- _Exercise brief_
If a line of the entries below includes the word "vicinity", it counts; state the total and nothing further.

- _Records to process_
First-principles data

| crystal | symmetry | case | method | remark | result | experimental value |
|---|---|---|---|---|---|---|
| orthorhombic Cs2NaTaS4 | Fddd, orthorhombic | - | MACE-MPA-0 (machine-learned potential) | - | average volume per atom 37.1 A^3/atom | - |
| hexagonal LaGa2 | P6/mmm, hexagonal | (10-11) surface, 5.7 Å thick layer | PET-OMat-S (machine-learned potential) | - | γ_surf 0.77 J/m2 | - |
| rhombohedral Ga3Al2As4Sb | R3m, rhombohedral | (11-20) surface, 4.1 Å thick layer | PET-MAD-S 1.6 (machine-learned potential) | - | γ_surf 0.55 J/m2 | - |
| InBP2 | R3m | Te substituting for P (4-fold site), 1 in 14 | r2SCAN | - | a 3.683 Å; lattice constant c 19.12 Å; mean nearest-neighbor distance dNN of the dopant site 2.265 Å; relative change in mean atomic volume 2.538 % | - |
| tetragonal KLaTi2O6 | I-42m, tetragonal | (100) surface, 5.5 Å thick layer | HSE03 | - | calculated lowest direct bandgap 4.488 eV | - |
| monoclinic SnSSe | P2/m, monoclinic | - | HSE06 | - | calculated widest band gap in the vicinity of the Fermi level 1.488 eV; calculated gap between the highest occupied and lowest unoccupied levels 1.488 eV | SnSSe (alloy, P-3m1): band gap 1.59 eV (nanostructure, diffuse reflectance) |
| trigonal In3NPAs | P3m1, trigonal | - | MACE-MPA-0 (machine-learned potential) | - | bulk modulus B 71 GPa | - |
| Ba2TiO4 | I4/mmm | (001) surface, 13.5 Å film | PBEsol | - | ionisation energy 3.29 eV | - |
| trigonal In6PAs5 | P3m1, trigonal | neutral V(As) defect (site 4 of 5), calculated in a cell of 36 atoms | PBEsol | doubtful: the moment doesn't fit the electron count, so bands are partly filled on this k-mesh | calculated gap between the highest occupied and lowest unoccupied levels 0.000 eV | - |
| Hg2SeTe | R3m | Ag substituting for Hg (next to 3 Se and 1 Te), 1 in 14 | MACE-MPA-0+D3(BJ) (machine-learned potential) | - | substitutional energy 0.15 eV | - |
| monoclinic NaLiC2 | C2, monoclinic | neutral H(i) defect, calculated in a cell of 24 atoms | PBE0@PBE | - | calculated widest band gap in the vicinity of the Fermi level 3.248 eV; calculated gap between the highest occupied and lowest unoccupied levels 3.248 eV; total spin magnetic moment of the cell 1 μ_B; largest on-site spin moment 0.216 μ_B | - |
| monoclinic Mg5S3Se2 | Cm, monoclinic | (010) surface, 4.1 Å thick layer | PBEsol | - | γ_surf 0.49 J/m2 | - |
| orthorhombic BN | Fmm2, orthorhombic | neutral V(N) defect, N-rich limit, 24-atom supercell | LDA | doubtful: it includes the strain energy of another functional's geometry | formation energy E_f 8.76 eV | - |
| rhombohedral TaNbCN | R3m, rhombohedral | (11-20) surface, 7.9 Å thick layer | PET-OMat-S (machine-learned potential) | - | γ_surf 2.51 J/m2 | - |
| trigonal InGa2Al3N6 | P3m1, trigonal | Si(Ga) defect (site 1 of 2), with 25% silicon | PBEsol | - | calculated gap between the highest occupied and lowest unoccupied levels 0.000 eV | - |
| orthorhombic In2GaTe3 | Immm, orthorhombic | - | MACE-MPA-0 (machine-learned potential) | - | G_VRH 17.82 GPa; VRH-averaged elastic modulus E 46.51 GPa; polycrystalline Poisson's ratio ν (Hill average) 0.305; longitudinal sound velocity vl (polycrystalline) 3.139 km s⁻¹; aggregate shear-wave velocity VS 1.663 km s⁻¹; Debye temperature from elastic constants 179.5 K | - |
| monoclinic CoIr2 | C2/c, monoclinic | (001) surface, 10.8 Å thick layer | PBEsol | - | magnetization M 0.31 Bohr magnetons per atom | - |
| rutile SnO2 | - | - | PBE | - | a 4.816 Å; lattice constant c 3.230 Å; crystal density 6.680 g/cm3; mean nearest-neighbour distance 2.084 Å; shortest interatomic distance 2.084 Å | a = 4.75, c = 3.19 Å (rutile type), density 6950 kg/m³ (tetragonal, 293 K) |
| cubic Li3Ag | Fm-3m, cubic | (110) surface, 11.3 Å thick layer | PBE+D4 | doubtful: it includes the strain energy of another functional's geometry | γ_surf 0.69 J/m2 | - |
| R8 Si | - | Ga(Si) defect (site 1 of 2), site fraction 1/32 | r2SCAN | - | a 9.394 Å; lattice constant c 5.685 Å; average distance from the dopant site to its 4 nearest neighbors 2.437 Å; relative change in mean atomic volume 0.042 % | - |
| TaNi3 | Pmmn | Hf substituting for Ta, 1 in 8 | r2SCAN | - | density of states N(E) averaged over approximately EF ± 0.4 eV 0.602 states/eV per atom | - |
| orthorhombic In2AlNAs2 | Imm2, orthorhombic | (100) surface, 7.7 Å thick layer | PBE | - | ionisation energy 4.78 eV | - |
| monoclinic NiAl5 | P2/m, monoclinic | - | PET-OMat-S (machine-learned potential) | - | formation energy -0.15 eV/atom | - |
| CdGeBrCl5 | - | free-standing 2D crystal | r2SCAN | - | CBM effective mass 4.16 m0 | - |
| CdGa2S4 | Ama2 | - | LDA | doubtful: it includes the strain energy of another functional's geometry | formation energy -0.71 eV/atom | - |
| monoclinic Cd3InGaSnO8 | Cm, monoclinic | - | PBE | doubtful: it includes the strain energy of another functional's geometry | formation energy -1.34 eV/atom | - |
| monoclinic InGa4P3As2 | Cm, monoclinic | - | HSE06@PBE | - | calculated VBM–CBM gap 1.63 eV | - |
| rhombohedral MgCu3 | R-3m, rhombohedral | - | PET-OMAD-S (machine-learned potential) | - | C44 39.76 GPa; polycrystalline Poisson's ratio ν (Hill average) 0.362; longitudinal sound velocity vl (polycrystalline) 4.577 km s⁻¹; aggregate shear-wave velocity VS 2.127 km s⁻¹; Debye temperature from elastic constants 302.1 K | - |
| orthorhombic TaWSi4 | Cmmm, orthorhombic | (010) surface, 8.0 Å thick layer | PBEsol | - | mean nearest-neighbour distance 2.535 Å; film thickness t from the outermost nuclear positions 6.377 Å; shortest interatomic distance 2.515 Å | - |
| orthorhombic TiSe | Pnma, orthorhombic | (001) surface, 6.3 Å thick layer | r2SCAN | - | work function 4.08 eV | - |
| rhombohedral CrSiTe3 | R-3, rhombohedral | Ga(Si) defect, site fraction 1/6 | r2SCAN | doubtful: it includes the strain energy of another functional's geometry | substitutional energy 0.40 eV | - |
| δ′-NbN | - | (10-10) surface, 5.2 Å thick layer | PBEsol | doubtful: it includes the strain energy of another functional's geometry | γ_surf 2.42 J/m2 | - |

- _Answer space_
2